The News from Facebook Stats

News sources have produced a discussion about fake news and a lot of statistics showing nearly everyone gets their news from Facebook.  Will Oremus from Slate clarified the Pew Research Report that led to the conclusion that "nearly half of the people on Facebook get their news from that platform".  Oremus looked at the report, as should any serious researcher, and came to the conclusion that the report is often incorrectly cited.  Not that many people actually get any news from Facebook, and it looks like he is right for more reasons than he cited.

The report says "social media" is often a source for about 18% of people who use it.  The term social media means Facebook, Twitter and a whole bunch of other sources.  But, the first page of the report also says 56% never, or hardly ever, get their news from social media.  Second, social media postings are often made by news outlets themselves.  If someone subscribes to ABC news on Facebook or Twitter are those people getting their news from the social media or ABC?  ABC writes it, puts video into it and delivers it to outlets.  They are the source of the news.  If I watch ABC News on their website, it is basically the same content, but the delivery vehicle is different.  If I watch it live on TV, or do on-demand TV from FIOS, I still am getting the news from ABC, not FIOS.

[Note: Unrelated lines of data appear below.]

# Predictions of a model fitted to DFT for known or invented materials

[ML-r2SCAN+rVV10] a-Si₀.₇₂K₀.₂₈O₁.₃₅N₀.₁₅ (remark: a learned potential made the glass): elastic modulus = 50.5 GPa
[ML-r2SCAN+rVV10] a-Al₀.₄₂Sr₀.₂₉Si₀.₂₉O₁.₀₅N₀.₃ (remark: a learned potential made the glass): elastic modulus = 98 GPa
[ML-r2SCAN+rVV10] amorphous Zr83N17 at 2.444 g/cm³ (remark: a learned potential made the glass): elastic modulus = 105 GPa
[ML-r2SCAN+rVV10] a-Si₄B₄Se₉₂ (at.%) (remark: a learned potential made the glass): elastic modulus = 11.8 GPa
[ML-r2SCAN+rVV10] a-In₂O₃-La₂O₃-Ga₂O₃ (molar ratio 79:13:8) (remark: a learned potential made the glass): elastic modulus = 102 GPa
[ML-r2SCAN+rVV10] amorphous Zr64Nb19Se9Ge8 oxide (remark: a learned potential made the glass): elastic modulus = 110 GPa
[ML-r2SCAN+rVV10] amorphous S26Sb39Te35 (remark: a learned potential made the glass): elastic modulus = 20.5 GPa
[ML-r2SCAN+rVV10] a-Nb₃₁Sb₂₁S₄₈ (at.%) (remark: a learned potential made the glass): elastic modulus = 54 GPa
[ML-r²SCAN] Co₈₆Al₁₀Fe₄ metallic glass (at.%) (remark: a learned potential made the glass; the modulus is about 15% above a fully relaxed glass's): elastic modulus = 156 GPa
[ML-r2SCAN+rVV10] a-C₃₈H₃₂Si₃₀ (mass density 2.373 g cm⁻³) (remark: a learned potential made the glass): elastic modulus = 192 GPa
[ML-r2SCAN+rVV10] a-HfO₂–La₂O₃–Ga₂O₃–Ta₂O₅ (61.1 mol% HfO₂, 16.7 mol% La₂O₃, 13.2 mol% Ga₂O₃, 9 mol% Ta₂O₅) (remark: a learned potential made the glass): elastic modulus = 112 GPa
[ML-r2SCAN+rVV10] a-In₂O₃–GeO₂–Nb₂O₅–SnO₂ (38.8 mol% In₂O₃, 34.3 mol% GeO₂, 10.4 mol% Nb₂O₅, 16.4 mol% SnO₂) (remark: a learned potential made the glass): elastic modulus = 98 GPa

Where this becomes more important is with fake news and the responsibility for content on delivery channels.  Fake news is a misnomer.  If I write a story on social media that says "I heard that my cousin went to jail for DUI." Is that fake news if he didn't go to jail?  If a staffer for Hillary Clinton writes that Donald Trump didn't pay any income taxes -ever- and ABC picks that up and writes a story that they have sources that say Donald Trump has never paid income taxes, that is news, but its it fake news?  The difference is in the source of the news.  If one person heard about his cousin going to jail when he didn't, that is an internal family problem.  The ABC story is different because they have a responsibility for the content.  We excuse this too often as news reporting, when publishing a knowingly false story carries legal penalties.  

What complicates this further is state-sponsored news.  The China News outlet says their Navy picked up a drone out in the South China Sea because they thought it might be a navigation hazard for shipping there.  News outlets in the U.S say this drone was seized in international waters in an act that amounts to piracy.  Which story is fake news?  They both are.  State-sponsored news agencies deliver supporting material for narratives, story lines they want us to believe.  Big chunks of our news come from bending news to fit the narrative.  Is that fake news?  You bet it is.

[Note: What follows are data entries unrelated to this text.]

CaRu on amorphous ZrO2 | ML-DFT (r2SCAN) (remark: a learned potential made the glass; this method failed a lab check) | EWF 3.57 eV
F16HfIn2Ta2 [R-3m] | ML-DD-r²SCANH with spin-orbit coupling | predicted band gap Eg 6.77 eV
GeRh2Y [P4/mbm] | ML-DFT (r2SCAN) | bulk resistivity at room temperature 34.0 micro-ohm cm
interface of potassium niobate with silver tantalate, pseudomorphic on KTaO3(001) | an ML model of a dielectric-dependent hybrid + spin-orbit coupling (remark: this method failed a lab check) | valence band discontinuity ΔEv (positive if higher in KNbO3) -0.43 eV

crystal  space group  functional  Pugh's ductility index (B/G)
cubic BaCu₄Bi  #216  ML-DFT (r2SCAN)  4.14
tetragonal Mn₂Fe₅Zn  #139  ML-DFT (r2SCAN)  2.24
hexagonal NbPtGa  #194  ML-DFT (r2SCAN)  3.15
Hf4Mo2AsP  P-3m1  ML-DFT (r2SCAN)  2.00
tetragonal Mg₂HfO₄  #122  ML-DFT (r2SCAN)  3.17
CrMnB4  P6/mmm  ML-DFT (r2SCAN)  1.133
tetragonal Sr₂Ca₆As₂S₅  #139  ML-DFT (r2SCAN)  1.39
Hf2NiSi2  C2/m  ML-DFT (r2SCAN)  1.82
hexagonal GdV₆Sn₆  #191  ML-DFT (r2SCAN)  1.45
monoclinic Ti₂AlZn₂Pt₃  #6  ML-DFT (r2SCAN)  2.90
orthorhombic HfTi₄In  #65  ML-DFT (r2SCAN)  2.42
trigonal Mg₆Zn₉Cu₁₀Bi₅  #147  ML-DFT (r2SCAN)  2.73
SrBi2Se4  Cmcm  ML-r2SCAN+rVV10  2.31
trigonal MgCr₃Cu₂Hg₃F₁₈  #143  ML-r2SCAN+U  2.92
tetragonal Pt₇SnBi₂P₂  #139  ML-DFT (r2SCAN)  2.94
tetragonal BaSn₄Au₅  #123  ML-DFT (r2SCAN)  4.55
rhombohedral Ba₂SrZn₃F₁₂  #166  ML-DFT (r2SCAN)  2.96
orthorhombic Sc₂Zn₂O₅  #62  ML-DFT (r2SCAN)  2.60
tetragonal HfMo₂Al₄  #139  ML-DFT (r2SCAN)  1.63
triclinic ZrTi₄Al₅PdRh  #1  ML-DFT (r2SCAN)  1.99
hexagonal ordered CoIn₀.₅Ga₀.₅  #187  ML-DFT (r2SCAN)  2.12
monoclinic GeTa₂N₄  #9  ML-DFT (r2SCAN)  1.64
MgSnB12  Fm-3m  ML-DFT (r2SCAN)  1.59
monoclinic Sr₂Sb₂AsP₃  #12  ML-r2SCAN+rVV10  1.60
Ge2IrZn2  C2/m  ML-DFT (r2SCAN)  2.55
monoclinic PdTcCoIn  #12  ML-DFT (r2SCAN)  2.78
Sc4RuGa3  P4/mmm  ML-DFT (r2SCAN)  1.89
CaAg3Ge  P4/nmm  ML-DFT (r2SCAN)  3.59
tetragonal YZrPt₄  #123  ML-DFT (r2SCAN)  2.53
FrLiAl4Sb2Te4  I-4m2  ML-r2SCAN+rVV10  1.76
orthorhombic CuPdPt₂O₆  #65  ML-DFT (r2SCAN)  3.65
NiSi2Sb  P4/nmm  ML-r2SCAN+rVV10  2.33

The Presidential election reminds me that news outlets used to be better at detecting and reporting the real story and not the narrative bending news.  They have lost that ability and the trust of their readers because they just do what Facebook does, conveying what they hear about my cousin and Donald Trumps taxes, without checking on the real story.  Now the Russians come along and hack the Democratic National Committee, releasing that information to the public. Are those emails fake news?  No, they aren't.  A good investigative report might have discovered the inconsistencies of what both parties said in public and what they said in private.  As it is, we have only ourselves to blame for only having one side of that story.